The New Hampshire Supreme Court disagreed. Noting that “A&M, not Jones Lang, supervised him and provided him with the equipment that he used,” the Court decided that Jones Lang’s general duty to monitor the site for dangerous conditions was not implicated. Nor could Grady rely on Jones Lang’s promise in its general contract with the owner to “be responsible for initiating, maintaining and supervising all safety precautions and programs,” and to be “fully responsible” for “the acts, errors, omissions, defaults and conduct of all Subcontractors.” The Court found this promise to be solely for the owner’s benefit.
The Court also mentioned that the general contract “required Jones Lang to require any subcontractor to assume the same responsibilities for the subcontracted work, and A&M in fact assumed those responsibilities in the subcontract,” and that A&M was “the party in the best position to know about the particular dangers involved in its specialty work and to provide appropriate equipment and supervision to safely perform that work.” Had Jones Lang itself undertaken to provide any services necessary for the protection of Grady, or had Jones Lang altered the conditions of the roofing work or the equipment needed to perform it, the Court indicated that the outcome might have been different. The lesson for general contractors is clear: make sure your subcontract shifts safety responsibility downstream, and then let your sub handle its own safety program; don’t mess with its implementation.

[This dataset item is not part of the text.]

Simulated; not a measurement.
{"formula": "Sr3Cu2RuO9", "space_group": "P-3m1", "property": "dielectric response", "method": {"name": "PBEsol+U (U = 7 eV on Cu and 3.5 eV on Ru) perturbation theory, at 0 K", "program": "dft", "known_error": "In our tests of PBEsol on magnetic insulators, nearly all with a U, the electronic permittivity was typically 17% above the measured one (17 crystals, whose mean errors ran from 5 to 40%), and the static one typically 15% off, mostly too high, and at worst by about 43% (19, many measured at room temperature), but no tested crystal had a moment on a 4d or 5d metal."}, "notes": ["HSE06, or a U, can also open a gap in a crystal that is really a metal, and an insulator's response then doesn't apply to it.", "The remaining notes are on the crystal's structure and ground state.", "Without a U, r²SCAN can turn an insulating oxide or halide with moments into a metal.", "r²SCAN can give a metal moments that are too large, or that the real one lacks, and can choose the wrong order."], "caution": "Some of these results are doubtful; see the notes after them.", "structure": {"cell": {"a": 5.47, "c": 6.757}, "sites": [["Sr", "1a", 0, 0, 0], ["Sr", "2d", "1/3", "2/3", 0.3213], ["Cu", "2d", "1/3", "2/3", 0.8422], ["Ru", "1b", 0, 0, 0.5], ["O", "3e", 0.5, 0, 0], ["O", "6i", 0.1648, 0.8352, 0.6622]], "relaxed_in": "r²SCAN", "starting_structure": "a calculated one from the Alexandria database"}, "values": {"static_permittivity": null, "electronic_permittivity": null, "ionic_permittivity": null, "refractive_index": null, "principal_refractive_indices": null, "birefringence": null, "reflectance_below_the_gap": null, "electronic_polarisability_Å3_per_formula_unit": null, "static_permittivity_tensor": null, "electronic_permittivity_tensor": null, "born_charges_e": null, "infrared_active_frequencies_cm-1": null, "permittivity_that_each_adds": null, "other_optical_frequencies_cm-1": null, "highest_polar_longitudinal_frequency_cm-1": null}, "ground_state": {"method": "r²SCAN", "program": "dft", "energy_above_hull_meV_per_atom": 54, "magnetic_order": "antiferromagnetic", "kind_of_order_is_decided_in_this_method": false}, "notes_on_the_results": {"notes": ["No permittivity is given. In r²SCAN the gap is under 0.3 eV, so the crystal was relaxed again in PBEsol+U, with a U of 7 eV on Cu and 3.5 eV on Ru. These results are for that crystal, and the structure that is given is the one from which it began. The new cell is 0.3% larger. In PBEsol+U the crystal has no gap, so it screens a steady field completely.", "The crystal has no gap in r²SCAN, and a separate run found one of 0.75 eV in HSE06.", "The remaining notes are on the crystal's structure and ground state.", "The magnetic order is undecided, since the lowest states are too close to rank with confidence.", "The ground state leaves out spin–orbit coupling, which is strong on Ru, and can change or remove the moments, and with them the order and any gap."]}, "run_times": {"this_property": ["PBEsol+U single point, 7 runs (30 atoms, 36 k-points, spin-polarised): 18 to 56 s each on 4 vCPUs (Intel Xeon), summing to 4.7 min.", "PBEsol+U single point (30 atoms, 243 k-points, spin-polarised): 16 s on 16 vCPUs (Intel Xeon).", "PBEsol+U search for the lowest filling of the orbitals (30 atoms, 9 k-points, spin-polarised, light settings): 16 min on 4 vCPUs (Intel Xeon).", "PBEsol+U relaxation (30 atoms, 144 k-points, spin-polarised, 5 steps): 29 s on 16 vCPUs (Intel Xeon).", "PBEsol+U single point with band energies (30 atoms, 243 k-points, bands at 69 k-points, spin-polarised): 64 s on 16 vCPUs (Intel Xeon).", "Together these used 1.8 vCPU-hours."]}}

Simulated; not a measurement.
{"formula": "C8H6O2N2S4", "space_group": "P-1", "property": "Bader charges", "method": {"name": "r²SCAN+rVV10, with Bader's analysis of the density", "program": "our DFT code", "known_error": "In our tests on over 100 crystals, our DFT code's and VASP's mean charges of an element differed by 0.01 e in the median, and by about 0.3 e at most, in perchlorates, where our DFT code's match a calculation with all the electrons."}, "notes": ["Sites are numbered by element in the order of the structure's list, and are given only where an element's atoms differ by 0.05 e or more.", "A Bader charge is not an oxidation state: in a salt it's usually smaller, and in an alloy it also counts how the atoms share the space.", "Our own script averages the atoms' charges, and gives any maximum of the density on a bond between two like atoms of a non-metal or metalloid to those atoms."], "caution": "The crystal's structure or ground state is in some doubt; see the notes after the results.", "values": {"mean_charges_e": {"C": 0.4, "H": 0.08, "O": -1.19, "N": -1.29, "S": 0.31}, "charges_of_unlike_sites_e": {"C1": 1.5, "C2": -0.17, "C3": 0.3, "C4": -0.03, "S1": 0.21, "S2": 0.42}, "mean_basin_volumes_Å3": {"C": 8.4, "H": 6.0, "O": 17.7, "N": 10.9, "S": 26.1}}, "structure": {"cell": {"a": 4.685, "b": 5.493, "c": 10.492, "alpha": 82.37, "beta": 82.49, "gamma": 86.12}, "sites": [["C", "2i", 0.0401, 0.2569, 0.3576], ["C", "2i", 0.0844, 0.0271, 0.443], ["C", "2i", 0.2507, 0.4734, 0.1473], ["C", "2i", 0.4417, 0.0717, 0.2451], ["H", "2i", 0.0678, 0.5984, 0.1724], ["H", "2i", 0.2319, 0.4042, 0.0562], ["H", "2i", 0.4513, 0.5674, 0.1384], ["O", "2i", 0.1526, 0.5873, 0.6226], ["N", "2i", 0.2494, 0.269, 0.2505], ["S", "2i", 0.2944, 0.9628, 0.8715], ["S", "2i", 0.372, 0.8482, 0.3798]], "relaxed_in": "r²SCAN+rVV10", "starting_structure": "a measured one from the Crystallography Open Database"}, "ground_state": {"method": "r²SCAN+rVV10", "program": "our DFT code", "energy_above_hull_meV_per_atom": 214, "magnetic_order": "none"}, "notes_on_the_results": {"notes": ["The remaining notes are on the crystal's structure and ground state.", "Its volume ends 6% smaller than in the measured structure from which it began. The calculation leaves out thermal and zero-point expansion.", "In our tests on crystals of molecules, so narrow a gap in r²SCAN+rVV10 was typically 25 to 40% narrower than HSE06's, which may itself be too narrow."]}, "run_times": {"this_property": ["Our DFT code, r²SCAN+rVV10 single point with Bader charges (22 atoms, 144 k-points): 19 s on 16 vCPUs (AMD EPYC)."]}}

Grady also sued Liberty Mutual on the theory that owners are liable for injuries resulting from “inherently dangerous activity” on their premises. The Court ruled that winter roofing work itself is not inherently dangerous; rather, the employee created a new and unanticipated danger when he used a torch and solvent without proper gloves. It also rejected Grady’s claim that a business owner is vicariously liability to invitees at its premises for the negligence of independent contractors. The Court noted that A&M had agreed to indemnify the owner from any claims arising out of A&M’s negligence — which meant that A&M would ultimately have to foot the bill, a result contrary to the exclusivity provisions of the Workers’ Compensation Law.

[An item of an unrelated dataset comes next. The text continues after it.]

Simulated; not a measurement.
{"material": "amorphous Hf₅₀Ti₂₂Zr₁₈Si₁₀ oxide", "family": "amorphous high-κ oxides", "design": {"base": "Hf", "second": "Zr", "second_percent": 18, "third": "Si", "third_percent": 10, "fourth": "Ti", "fourth_percent": 22, "nitrogen": 0}, "nominal_atomic_percent": {"Hf": 16.67, "O": 66.67, "Si": 3.33, "Ti": 7.33, "Zr": 6.0}, "method": "One cell of this glass, which learned potentials quenched from the melt and DFT then relaxed. One cell's values scatter about the glass's. Springs kept the hot anions from pairing. So fast a quench leaves more disorder than a real glass has, and the composition may really crystallise or unmix. VASP then calculated the cells in r²SCAN+rVV10 at one k-point, without spin. A cell counts as relaxed if no force is over 0.15 eV/Å. A learned potential proposes how the ions follow a strain or a field, and directions in which it slides are pinned. That can leave one cell's modulus a fifth too high. The moduli are Voigt's averages, an upper bound. Neighbours are counted within 1.32 times the cation's usual distance to its three nearest anions, and their means are over the cations. The mean bond length averages each kind of bond's median. The formation energy is from the elements' crystals and molecules, whose runs had their own cutoff and k-meshes, with no correction. The electrons' responses are plain r²SCAN's. The spectrum is of independent electrons on a finer mesh, with the empty bands raised by HSE06's shift. Tauc's line is fitted where α is 30,000 to 200,000 per cm, and no gap is given where it ends well below the cells' lowest transitions. The index is at 633 nm, from ε∞ in a finite field, with that spectrum's dispersion.", "check_against_measurements": {"summary": "Against measurements on dense films and bulk glasses of oxides and oxynitrides, this method's mean error, and its root-mean-square error in a change, were: density 1% low and 5% (45 cases); Young's modulus 18% low and 21% (29 cases); index 1% high and 3% (34 cases); dielectric constant κ 3% low and 37% (76 cases); Tauc gap 13% low and 23% (31 cases, and 1 with no value). Over amorphous materials of all sorts, they were 1% high and 2% for 50 bond lengths, and 1% high and 13% for 53 coordination numbers. No formation energy or thermal conductivity was compared.", "properties": {"density": {"bar": "met", "least_change_taken_as_resolved": "12%"}, "Young's modulus": {"bar": "missed, with an error in a change of 21% (23% among films), against a bar of 11% and 64% for predicting no change", "least_change_taken_as_resolved": "26%"}, "refractive index": {"bar": "missed, with an error in a change of 4.1% among films, against a bar of 3.5% and 19% for predicting no change", "least_change_taken_as_resolved": "7%"}, "dielectric constant κ": {"bar": "missed, with an error in a change of 37% (45% among films), against a bar of 15% and 90% for predicting no change", "least_change_taken_as_resolved": "57%"}, "Tauc gap": {"bar": "missed, with an error in a change of 23%, against a bar of 9% and 39% for predicting no change", "least_change_taken_as_resolved": "26%"}, "mean bond length": {"bar": "missed, with an error in a change of 2.7% among films, against a bar of 2% and 22% for predicting no change", "least_change_taken_as_resolved": "4%"}, "mean coordination number": {"bar": "missed, with an error in a change of 13% (15% among films), against a bar of 10% and 69% for predicting no change", "least_change_taken_as_resolved": "17%"}}}, "atoms_in_the_cell": {"Hf": 17, "O": 66, "Si": 3, "Ti": 7, "Zr": 6}, "density_g_per_cm3": 7.164, "youngs_modulus_gpa": 145.68, "mean_coordination": 6.061, "mean_bond_length_angstrom": 2.051, "formation_energy_ev_per_atom": -3.555, "static_dielectric_constant": 21.158, "refractive_index": 2.151, "tauc_gap_ev": 4.302, "bulk_modulus_gpa": 128.636, "shear_modulus_gpa": 55.55, "electronic_dielectric_constant": 4.462, "hse06_gap_between_levels_at_gamma_ev": 4.468, "failures": [], "structure_from_the_learned_potential": {"cubic_cell_side_angstrom": 10.568, "positions_angstrom": {"Hf": [[7.295, 0.241, 7.441], [1.931, 3.897, 2.785], [10.117, 5.998, 0.679], [6.784, 2.483, 4.684], [4.279, 2.002, 7.639], [8.274, 8.146, 5.863], [4.573, 8.728, 6.41], [9.349, 3.222, 7.407], [9.419, 4.972, 3.865], [6.731, 4.926, 1.939], [1.85, 7.258, 2.885], [2.595, 9.96, 8.739], [8.983, 8.624, 2.926], [6.641, 3.214, 9.718], [4.129, 2.21, 1.243], [9.93, 1.084, 4.24], [3.583, 5.268, 5.396]], "O": [[0.323, 4.107, 0.37], [7.501, 4.303, 3.753], [10.199, 0.808, 2.121], [5.478, 4.613, 5.47], [10.185, 7.42, 6.795], [5.925, 3.165, 1.488], [7.59, 10.46, 9.462], [10.472, 2.291, 5.768], [4.408, 2.83, 9.748], [4.341, 7.168, 5.029], [2.731, 8.541, 7.19], [9.098, 6.957, 4.159], [4.391, 10.518, 7.526], [9.817, 6.63, 9.407], [9.445, 9.722, 4.603], [0.539, 10.114, 8.393], [6.112, 4.759, 8.048], [10.527, 3.224, 3.172], [5.805, 1.234, 3.323], [6.554, 9.149, 6.524], [8.773, 4.69, 1.603], [10.554, 1.648, 10.153], [3.387, 8.417, 2.282], [7.135, 8.475, 4.007], [4.017, 6.588, 10.117], [5.097, 1.91, 5.665], [1.968, 2.195, 1.184], [0.457, 8.725, 2.383], [4.373, 9.684, 4.644], [2.533, 1.459, 8.752], [8.806, 9.244, 7.546], [2.223, 5.145, 9.282], [1.241, 7.274, 4.756], [8.246, 1.897, 3.139], [2.02, 3.904, 4.854], [2.641, 1.39, 6.126], [8.593, 7.36, 1.314], [1.668, 6.573, 0.862], [1.978, 5.983, 6.752], [2.313, 10.052, 0.207], [7.768, 3.818, 6.23], [5.576, 6.222, 2.701], [1.498, 0.7, 3.898], [2.975, 5.588, 3.413], [5.786, 8.632, 1.332], [9.588, 9.147, 10.163], [7.886, 1.158, 5.625], [3.631, 2.826, 3.169], [4.291, 9.165, 9.672], [4.541, 6.821, 7.603], [10.291, 5.074, 5.706], [7.888, 10.038, 1.813], [0.714, 3.386, 7.975], [9.015, 1.346, 7.902], [7.891, 2.085, 0.462], [3.125, 4.364, 1.01], [1.544, 7.909, 9.13], [6.3, 1.948, 8.126], [8.437, 3.792, 9.034], [3.532, 0.416, 2.233], [0.391, 5.68, 2.696], [3.324, 3.731, 7.005], [6.381, 5.156, 10.492], [7.33, 6.451, 6.363], [6.81, 7.569, 9.226], [5.437, 0.657, 0.705]], "Si": [[0.59, 6.448, 5.957], [6.666, 5.006, 6.518], [2.817, 5.685, 0.139]], "Ti": [[2.748, 6.871, 8.228], [10.271, 8.199, 8.609], [1.68, 2.875, 6.338], [6.958, 1.073, 1.874], [9.699, 0.292, 9.279], [4.249, 9.591, 0.811], [5.656, 6.278, 9.151]], "Zr": [[7.515, 8.83, 0.054], [9.685, 2.629, 1.261], [1.462, 0.013, 1.947], [3.701, 1.003, 4.32], [1.752, 3.078, 9.748], [5.281, 8.046, 3.333]]}}, "structure_relaxed_by_dft": {"cubic_cell_side_angstrom": 10.544, "positions_angstrom": {"Hf": [[7.29, 0.271, 7.417], [1.897, 3.863, 2.781], [10.112, 5.977, 0.676], [6.784, 2.463, 4.667], [4.273, 2.015, 7.614], [8.25, 8.127, 5.842], [4.574, 8.701, 6.41], [9.348, 3.272, 7.386], [9.39, 4.945, 3.866], [6.721, 4.919, 1.936], [1.862, 7.212, 2.887], [2.588, 9.958, 8.69], [8.97, 8.607, 2.915], [6.631, 3.199, 9.7], [4.117, 2.205, 1.261], [9.911, 1.081, 4.245], [3.548, 5.265, 5.359]], "O": [[0.329, 4.09, 0.404], [7.475, 4.268, 3.744], [10.176, 0.774, 2.119], [5.445, 4.617, 5.434], [10.143, 7.407, 6.77], [5.919, 3.15, 1.475], [7.568, 10.435, 9.424], [10.448, 2.283, 5.778], [4.363, 2.812, 9.739], [4.302, 7.161, 5.007], [2.716, 8.527, 7.151], [9.066, 6.926, 4.139], [4.356, 10.502, 7.501], [9.818, 6.628, 9.384], [9.44, 9.681, 4.592], [0.536, 10.103, 8.337], [6.063, 4.719, 8.026], [10.477, 3.185, 3.192], [5.768, 1.253, 3.296], [6.549, 9.145, 6.512], [8.758, 4.693, 1.628], [0.007, 1.653, 10.128], [3.361, 8.416, 2.265], [7.126, 8.472, 4.001], [4.053, 6.561, 10.145], [5.123, 1.884, 5.671], [1.952, 2.188, 1.219], [0.463, 8.674, 2.377], [4.401, 9.663, 4.641], [2.504, 1.478, 8.684], [8.794, 9.235, 7.532], [2.238, 5.142, 9.27], [1.231, 7.188, 4.749], [8.223, 1.877, 3.111], [1.949, 3.938, 4.853], [2.647, 1.408, 6.092], [8.583, 7.35, 1.296], [1.674, 6.556, 0.864], [1.955, 5.963, 6.763], [2.335, 10.103, 0.177], [7.72, 3.78, 6.221], [5.588, 6.229, 2.707], [1.49, 0.692, 3.897], [2.989, 5.551, 3.366], [5.764, 8.617, 1.316], [9.573, 9.149, 10.128], [7.913, 1.142, 5.589], [3.607, 2.822, 3.196], [4.271, 9.105, 9.614], [4.521, 6.811, 7.595], [10.211, 5.034, 5.751], [7.86, 10.009, 1.805], [0.726, 3.414, 7.968], [8.995, 1.383, 7.89], [7.876, 2.066, 0.445], [3.104, 4.325, 1.009], [1.552, 7.924, 9.12], [6.282, 1.939, 8.126], [8.417, 3.797, 9.021], [3.534, 0.409, 2.235], [0.399, 5.639, 2.697], [3.333, 3.74, 6.968], [6.383, 5.138, 10.469], [7.303, 6.428, 6.362], [6.797, 7.548, 9.2], [5.428, 0.651, 0.678]], "Si": [[0.567, 6.402, 5.969], [6.627, 4.982, 6.495], [2.834, 5.668, 0.155]], "Ti": [[2.73, 6.874, 8.215], [10.234, 8.212, 8.572], [1.673, 2.882, 6.333], [6.933, 1.071, 1.86], [9.691, 0.321, 9.238], [4.238, 9.571, 0.772], [5.648, 6.249, 9.13]], "Zr": [[7.506, 8.81, 0.048], [9.66, 2.604, 1.267], [1.467, 10.519, 1.954], [3.703, 0.994, 4.308], [1.774, 3.076, 9.741], [5.267, 8.061, 3.318]]}}, "run_times": ["melt and quench on the learned potential PET-MAD-S 1.6 (with VASP's single points, to correct its pressure), 6 runs (99 to 102 atoms): 3,058 to 5,900 s each on 4 vCPUs (Intel Xeon).", "r²SCAN+rVV10 relaxation in VASP, 6 runs (99 to 102 atoms): 454 to 7,724 s each on 16 vCPUs (AMD EPYC).", "r²SCAN response to a field in VASP, 4 runs (99 to 102 atoms): 1,240 to 2,937 s each on 16 vCPUs (AMD EPYC, Intel Xeon).", "r²SCAN+rVV10 force constants in VASP, 4 runs (99 to 102 atoms): 754 to 1,431 s each on 16 vCPUs (AMD EPYC, Intel Xeon).", "r²SCAN+rVV10 elastic constants in VASP, 6 runs (99 to 102 atoms): 1,137 to 3,306 s each on 16 vCPUs (AMD EPYC, Intel Xeon).", "HSE06 levels in VASP, 4 runs (99 to 102 atoms): 237 to 288 s each on 16 vCPUs (AMD EPYC, Intel Xeon).", "r²SCAN optical spectrum in VASP, 4 runs (99 to 102 atoms): 855 to 1,489 s each on 16 vCPUs (AMD EPYC)."]}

Because the Grady case held that neither the GC nor the owner owed any duty to the subcontractor’s employees to keep them safe from the type of risk involved there, the question of their negligence — i.e., whether a duty was breached — never got addressed. We’ll never know whether their failing to prevent Grady’s use of a torch and cleaning solvent on a windy day without proper gloves was negligent. Frankly, I can’t imagine any jury finding that it would have been; Grady’s accident was not reasonably foreseeable to the owner or the GC.